[Description of the task]: According to the text on the Systolic Tensor Array, what does convolutional neural network inference on mobile devices demand?

### Text

Systolic Tensor Array: An Efficient Structured-Sparse GEMM Accelerator
for Mobile CNN Inference
- URL: http://arxiv.org/abs/2005.08098v1
- Date: Sat, 16 May 2020 20:47:56 GMT
- Title: Systolic Tensor Array: An Efficient Structured-Sparse GEMM Accelerator
for Mobile CNN Inference
- Authors: Zhi-Gang Liu, Paul N. Whatmough, Matthew Mattina
- Abstract summary: Convolutional neural network (CNN) inference on mobile devices demands efficient hardware acceleration.
systolic array (SA) is a pipelined 2D array of processing elements (PEs)
We describe two significant improvements to the traditional SA architecture, to specifically optimize for CNN inference.

######
### Recorded information

DFT results

Within r2SCAN+rVV10, a surface Ru atom (bonded to 6 Al and 4 Ru, and to 3 C and Ru of the adsorbate; 0.4 Å above the adsorbate-free surface's top heavy atom) beside intact adsorbed Ru(EtCp)2 on clean (110) surface of RuAl (adsorbed at an areal density of 1.00/nm²) (remark: partly dissociated, with a bond stretched by over 18%; at best metastable, as a reacted form is lower) is found to have a shortest Ru–Al bond length of 2.60 Å, a largest bond length d(Ru–Al) of 2.87 Å, a length of the shortest ruthenium–ruthenium bond of 2.95 Å, a max. Ru-Ru bond distance of 3.27 Å, a shortest Ru–C bond length to the adsorbate of 2.14 Å and a longest surface–adsorbate Ru–C bond of 2.35 Å.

######

[Exercise result]: Efficient hardware acceleration.